I recently read Peter Hansteen’s Predicting developments in real world conflict from patterns of failed logins which got me thinking about some of the systems I administer.

DMARC and Spam

I decided to take a look at DMARC patterns since at work I had set up a Grafana console and a really useful utility called Parsedmarc which would grab emails from an IMAP server and parse them and add them to the data.

I found some interesting things. First, traffic from Ukraine had gone up and it had spiked sometime on the 13-14th February 2022. There were some smaller spikes on the 19th-20th and again on the 28th, but that first spike was interesting. My company’s domain received reports of 38 spoofed emails.

DMARC Passage over Time

In the past 30 days, we received a total of 81 reports from Ukrainian IP addresses attempting to spoof email with domain.

There were a total of 5 IP addresses.
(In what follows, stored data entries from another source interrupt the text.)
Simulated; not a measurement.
{"formula": "Ti2Ni2IrPdAl2", "space_group": "P-4m2", "property": "plasma frequency and Fermi velocity", "method": {"name": "r²SCAN", "program": "The DFT code and BoltzTraP2 26.3.1", "known_error": "In our tests on 28 metals, its plasma frequencies missed the measured ones by 13% in the median and were mostly too high, most of all in the magnets Fe and FeSn, at 1.7 and 2.6 times the measured."}, "notes": ["BoltzTraP2 interpolated the bands from 5336 irreducible k-points. The sums over the Fermi surface are at 300 K, without spin–orbit coupling. The plasma frequency is Drude's, unscreened. All electrons are taken to have one mean free path λ, which isn't calculated. Correlations that make electrons heavier are left out.", "These are the figures of the magnetic order that is given, and can change much with that order."], "caution": "The crystal's structure or ground state is in some doubt; see the notes after the results.", "structure": {"cell": {"a": 4.237, "c": 6.091}, "sites": [["Ti", "2g", 0, 0.5, 0.245], ["Ni", "1a", 0, 0, 0], ["Ni", "1c", 0.5, 0.5, 0.5], ["Ir", "1b", 0.5, 0.5, 0], ["Pd", "1d", 0, 0, 0.5], ["Al", "2g", 0, 0.5, 0.7485]], "relaxed_in": "r²SCAN", "starting_structure": "a calculated one from the Open Quantum Materials Database"}, "values": {"plasma_frequency_eV": 1.87, "rms_fermi_velocity_1e5_m_per_s": 1.69, "resistivity_times_mean_free_path_1e-16_ohm_m2": 25.9, "lowest_plasma_frequency_eV": 1.78, "highest_plasma_frequency_eV": 2.04, "resistivity_times_mean_free_path_along_best_axis_1e-16_ohm_m2": 22.6, "resistivity_times_mean_free_path_along_worst_axis_1e-16_ohm_m2": 28.0}, "ground_state": {"method": "r²SCAN", "program": "dft", "energy_above_hull_meV_per_atom": 29, "magnetic_order": "antiferromagnetic"}, "notes_on_the_results": {"notes": ["The plasma frequency is 1.78 eV in the ab plane and 2.04 along c, with a root mean square of 1.87. On their own k-mesh, these sums have 0.64 states per eV and atom at the Fermi level.", "The resistivity times λ is 28.0 × 10⁻¹⁶ Ω m² in the ab plane and 22.6 along c, with a harmonic mean of 25.9.", "The remaining notes are on the crystal's structure and ground state.", "Only some starts reach its moments, and DFT often gives such a metal moments that the real one lacks, so this one's may not be real."]}, "run_times": {"this_property": ["r²SCAN single point with band energies, 26 runs (16 atoms, 384 k-points, spin-polarised): from 49 s (bands at 100 k-points) to 2.3 min (bands at 410 k-points) on 16 vCPUs (AMD EPYC), summing to 48 min.", "BoltzTraP2, band interpolation and Boltzmann transport, 4 runs (16 atoms): from 5 s (16 bands, 100 irreducible k-points) to 24 s (18 bands, 1,940 irreducible k-points) on 4 vCPUs (AMD EPYC), summing to 42 s.", "BoltzTraP2, band interpolation and Boltzmann transport (16 atoms, 18 bands, 5,336 irreducible k-points): 1.8 min on 32 vCPUs (AMD EPYC).", "Together these used 14 vCPU-hours."]}}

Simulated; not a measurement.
{"formula": "Co7Ni2Ir", "space_group": "C2/m", "property": "Mössbauer parameters", "of": {"nucleus": "193Ir"}, "method": {"name": "r²SCAN", "program": "our DFT code", "known_error": "In our tests its isomer shifts missed 7 measured ones by 0.12 mm/s on average, of a range of 2.5, but none was in an alloy."}, "notes": ["The parameters are for atoms at rest. They are calculated with harder PAW data than usual. Velocities are for the γ ray of 73 keV. The splitting has the sign of eQVzz, for the ground level's tabulated quadrupole moment Q of +751 mb (Stone, IAEA, INDC(NDS)-0833, 2021).", "The hyperfine field rests on the calculated magnetic order, leaves out its orbital and dipolar parts, which can be as large, and isn't given as a value. It has hardly been tested at this nucleus, and may be several times off.", "The isomer shift is against Ir metal, from the density at the nucleus by a straight line that is fitted to the measured shifts of 7 sites. So few sites make the known error itself unsure, and five of them are complex ions, which we calculated in salts of our own choice. We have compared this nucleus's splitting with measurement in only one oxide, where they agreed.", "Spin–orbit coupling is left out, which can move the gradients at and beside Ir. In our tests it moved some heavy elements' by next to nothing, and Bi's in Bi₂Se₃ by over half.", "The gradients are those of the magnetic state, whose order, uneven filling of the orbitals or slight distortion can give a site a gradient or an asymmetry that the structure's symmetry forbids.", "In our repeats, our DFT code's and VASP's largest splittings of this nucleus differed by over a quarter in 8 of 34 crystals.", "The remaining notes are on the crystal's structure and ground state.", "r²SCAN puts the magnetic metals Cr, Fe and Co too low in energy beside many of their compounds, so one that has been made can seem unstable, most of all where that element is among its competing phases.", "r²SCAN can give a metal moments that are too large, or that the real one lacks, and can choose the wrong order."], "structure": {"cell": {"a": 13.172, "b": 2.559, "c": 6.884, "beta": 105.13}, "sites": [["Co", "2a", 0, 0, 0], ["Co", "4i", 0.2017, 0, 0.6002], ["Co", "4i", 0.3964, 0, 0.7084], ["Co", "4i", 0.398, 0, 0.189], ["Ni", "4i", 0.2024, 0, 0.1012], ["Ir", "2c", 0, 0, 0.5]], "relaxed_in": "r²SCAN", "starting_structure": "a calculated one from the Alexandria database"}, "values": {"sites": {"Ir": {"isomer_shift_mm_per_s": 0.97, "contact_hyperfine_field_T": null}}}, "ground_state": {"method": "r²SCAN", "program": "our DFT code", "energy_above_hull_meV_per_atom": 58, "magnetic_order": "ferromagnetic"}, "notes_on_the_results": {"notes": ["At Ir the calculation gives a contact hyperfine field of −65.0 T, counted as positive along the crystal's net spin moment.", "By Löwdin's projections, Ir's d orbitals hold 8.10 electrons, and dxy + dx²−y² − (dxz + dyz)/2 − dz² is +0.10, with z along the axis of Vzz. These counts move charge from anions to cations, so they compare only between sites with like neighbours, and to about 0.03 electron. A positive imbalance makes Vzz more positive, but uneven p orbitals, which aren't counted, often outweigh it."]}, "run_times": {"this_property": ["Our DFT code, r²SCAN single point with electric field gradients (10 atoms, 3,840 k-points, spin-polarised, 800 eV cutoff): 8.5 min on 32 vCPUs (AMD EPYC).", "Our DFT code, r²SCAN single point with electric field gradients (10 atoms, 1,875 k-points, spin-polarised, 800 eV cutoff): 4.8 min on 16 vCPUs (AMD EPYC).", "Our DFT code, r²SCAN single point (10 atoms, 784 k-points, spin-polarised): 89 s on 16 vCPUs (AMD EPYC).", "Together these used 6.2 vCPU-hours."]}}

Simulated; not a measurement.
{"formula": "Sr2CrSbO6", "space_group": "C2/m", "property": "electronic permittivity and Born charges", "method": {"name": "HSE06 perturbation theory, with the ions held, on the structure from r²SCAN+U (U = 1 eV on Cr), in its magnetic order and averaged over that order's domains", "program": "dft", "known_error": "In our tests of HSE06 on 15 magnetic insulators, beside four in which it gave no value or didn't finish, the electronic permittivity was typically 6% from the measured one, and no crystal's mean error was much over 10%, except in two compounds of Eu, whose values were 20 and 51% too high."}, "notes": ["The indices and the reflectance, at normal incidence, hold well below the gap and above the vibrations, and the polarisability is by Clausius and Mossotti's relation. A single permittivity is a mean over directions, and the single index and the reflectance follow from the mean electronic permittivity. The principal indices are listed lowest first, and the birefringence is their spread.", "Tensors have x along a and y in the plane of a and b, and a Born tensor is that of the atom at its site's listed position, with a row for each direction of the field. An element's sites are numbered in the structure's order.", "The structure's stability wasn't tested in HSE06.", "The values leave out spin–orbit coupling.", "The remaining notes are on the crystal's structure and ground state.", "In our tests on oxides, the gap in r²SCAN with a U missed measured ones by 0.5 eV on average, and was about as often too wide as too narrow.", "r²SCAN+U can choose the wrong magnetic order, or give one to a crystal that really has none."], "values": {"electronic_permittivity": 4.03, "refractive_index": 2.01, "principal_refractive_indices": [2.001, 2.004, 2.014], "birefringence": 0.012, "reflectance_below_the_gap": 0.112, "electronic_polarisability_Å3_per_formula_unit": 14.7, "electronic_permittivity_tensor": [[4.03, 0, -0.02], [0, 4.0, 0], [-0.02, 0, 4.04]], "born_charges_e": [{"site": "Sr", "mean": 2.55, "tensor": [[2.54, 0, -0.04], [0, 2.54, 0], [-0.06, 0, 2.57]]}, {"site": "Cr", "mean": 3.72, "tensor": [[3.71, 0, -0.26], [0, 3.68, 0], [0.22, 0, 3.78]]}, {"site": "Sb", "mean": 5.28, "tensor": [[5.3, 0, 0.26], [0, 5.27, 0], [-0.33, 0, 5.26]]}, {"site": "O1", "mean": -2.34, "tensor": [[-2.99, 0, -0.82], [0, -1.7, 0], [-0.79, 0, -2.34]]}, {"site": "O2", "mean": -2.35, "tensor": [[-2.03, 0.5, 0.43], [0.53, -2.66, -0.76], [0.45, -0.75, -2.37]]}]}, "structure": {"cell": {"a": 9.649, "b": 5.564, "c": 5.608, "beta": 125.55}, "sites": [["Sr", "4i", 0.2503, 0, 0.7477], ["Cr", "2a", 0, 0, 0], ["Sb", "2d", 0, 0.5, 0.5], ["O", "4i", 0.2514, 0, 0.1993], ["O", "8j", 0.0275, 0.251, 0.2793]], "relaxed_in": "r²SCAN+U (U = 1 eV on Cr)", "starting_structure": "a calculated one from the Materials Project"}, "ground_state": {"method": "r²SCAN+U", "program": "dft", "energy_above_hull_meV_per_atom": 0, "magnetic_order": "antiferromagnetic"}, "run_times": {"this_property": ["HSE06 single point (20 atoms, 24 k-points, spin-polarised): 77 s on 16 vCPUs (Intel Xeon).", "HSE06 DFPT permittivity and Born charges with their ground state (20 atoms, 24 k-points, spin-polarised): 10 min on 32 vCPUs (AMD EPYC).", "Together these used 5.8 vCPU-hours."]}}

One of them was using a reverse DNS domain of a website of a horse ranch in the United States, but WHOIS clearly identified the IP as belonging to a block in Ukraine.

The other reverse DNS hostnames corresponded with various Ukranian looking domains (one of them had ‘kyiv’ in it and another ended in .ua)

This may not look like a lot of data, after all we probably don’t get the sheer amount of data other sites do, but it is definitely interesting to say the least.

I think I’ll keep my eye on DMARC and see what other patterns pop up.